→ **Extract to read**:
******************************

Snug at the centre of this spectrum sits Gary Numan, an innovative artist who drew from various contemporary influences, including punk and krautrock, to yield a nuanced yet eminently saleable product.
Before breaking out as a solo artist with The Pleasure Principle in 1979, Numan fronted Tubeway Army, one of the earliest bands in what would become the crest of the synth-pop wave. The extent to which he and his collaborators elicited this dramatic shift in popular music has been debated over the years, with some deeming them true originators, while others minimise their contributions as mere popularisers.
Surprisingly, among Numan’s early detractors was David Bowie. Though the latter emerged from his glam-era triumph into similar territory as the former, he was cautious to place praise. In fact, his reticence to praise manifested in unremitting bitterness one evening during the former’s heyday, when he was due to rub shoulders with his teenage idol for the first time.
Just one look at Numan in the late 1970s was enough to divine his allegiance to the likes of Bowie and the besuited droids in Kraftwerk. Naturally, a shot at friendship with the Starman would have been a dream come true. However, the pair’s first interaction would become the stuff of nightmares for the young singer. “In the ’80s, I did the Kenny Everett Show, and Bowie was on, too,” Numan told Uncut in 2019, “I was a massive fan, I had seen him countless times; I had an embarrassing array of bootlegs. The chance to even be remotely near him was an honour.”

Continuing, Numan recalled a rarely-publicised side of Bowie. “He asked for me to be thrown out of the studio and then taken off the programme, which was very disappointing,” he said. At the time, Numan was very upset, but over the years, he came to understand that one moment cannot define someone and that it was less of a rejection of his art than a rejection of his artistic generation. “He was still a young man, with ups and downs in his own career, and I think he saw people like me as little upstarts,” he mused, before adding, “But later, he said some nice things about me, so that made the whole thing better!”
The ‘Cars’ singer returned to the subject in more detail in a 2021 conversation with the NME. “It bothered me at the time because I was a massive fan, and he’d been such a big part of my life for so many years, so I was pretty disappointed, and the fact I got taken off the show afterwards. But I later came to realise we all go through periods when we’re more fragile or paranoid and not sure how we fit into all of this.”
Asked whether he felt it could have been jealousy that led to Bowie’s actions, Numan added: “I think there was an element of that. I never got to meet him afterwards and ask, but my feeling was at that moment, I was the current big thing in weird make-up, and I don’t think that period was the best for him. I know many people that met him, and he was lovely, and I wish I’d met that version.”

******************************

→ **Aim of the task**: According to the text on Gary Numan and David Bowie, which band did Numan front before breaking out as a solo artist?

******************************

| crystal | space group | case | theory | remark | equilibrium activation energy for diffusion by the Hf vacancy mechanism, relative to its most stable site (Hf-rich limit) [eV] | equilibrium activation energy Q for diffusion via N vacancies in the Hf-rich limit, measured from its lowest-energy site [eV] | equilibrium activation energy Q for diffusion via Hf vacancies in the N-rich limit, measured from its lowest-energy site [eV] | equilibrium activation energy for diffusion by the N vacancy mechanism, relative to its most stable site (N-rich limit) [eV] |
|---|---|---|---|---|---|---|---|---|
| hafnium(III) nitride (HfN) | Fm-3m, cubic | Ni dissolved, chemical potentials bounded by the elemental phases or spontaneous vacancy formation, competing compounds not considered | DFT-r2SCAN | this method missed its lab check | 4.74 | 3.21 | 2.91 | 4.92 |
* NbSiC2 in Pm: PET-OMAD-S (machine-learned potential) (remark: without LO-TO splitting) ω_max(Γ) 774 cm⁻¹
* tin monosulfide (SnS) in Pnma: DFT (PBEsol) G_VRH 24.63 GPa, modulus of elasticity (Hill average) 60.89 GPa, Poisson's ratio ν_H in the Hill approximation 0.236, polycrystalline longitudinal sound velocity 3.657 km/s, shear sound speed (polycrystalline) 2.149 km/s [experiment: shear modulus 23.1 GPa (at room temperature, from the speeds of sound, on a sintered polycrystal), Young's modulus 39.6 GPa (ultrasonic pulse echo), Poisson's ratio 0.251 (polycrystal, 97% dense, ultrasonic longitudinal and transverse speeds), longitudinal speed of sound 3715 m/s (ultrasonic pulse echo), transverse speed of sound 1701 m/s (ultrasonic pulse echo)]
* PbHfO3 in R3m, +2% biaxial strain in the (0001) plane, other dimensions held: DFT-LDA strain energy E_s 12.53 meV/atom, average in-plane stress (tensile positive) 7.180 GPa
* barium iron tantalate (Ba2FeTaO6) in P4/mmm, at 12 GPa: DFT (PBE) net magnetization 0.37 μB/atom
* Pb4Zn4S3Te5 in P3m1: MACE-MPA-0 (machine-learned potential) (remark: without LO-TO splitting) ω_max(Γ) 255 cm⁻¹
* BaNiSnTe4 in I-4, +0.75% biaxial strain in the (001) plane: DFT (PBE) computed band gap 0.00 eV
* ordered W0.5Mo0.5Se0.25S1.75 in Cm: PET-OMat-S+D3(BJ) (machine-learned potential) G_VRH 37.47 GPa, modulus of elasticity (Hill average) 92.84 GPa, Poisson's ratio ν_H in the Hill approximation 0.239
* Sr2CrFeO5 in Fmm2: PBE+U unit-cell parameter a 7.862 Å, unit cell dimension b 8.003 Å, unit cell dimension c 16.23 Å
* InGaPAs in P3m1, at 4 GPa: DFT (PBEsol) average volume per atom 22.7 Å³ per atom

******************************

→ **Task result**: Tubeway Army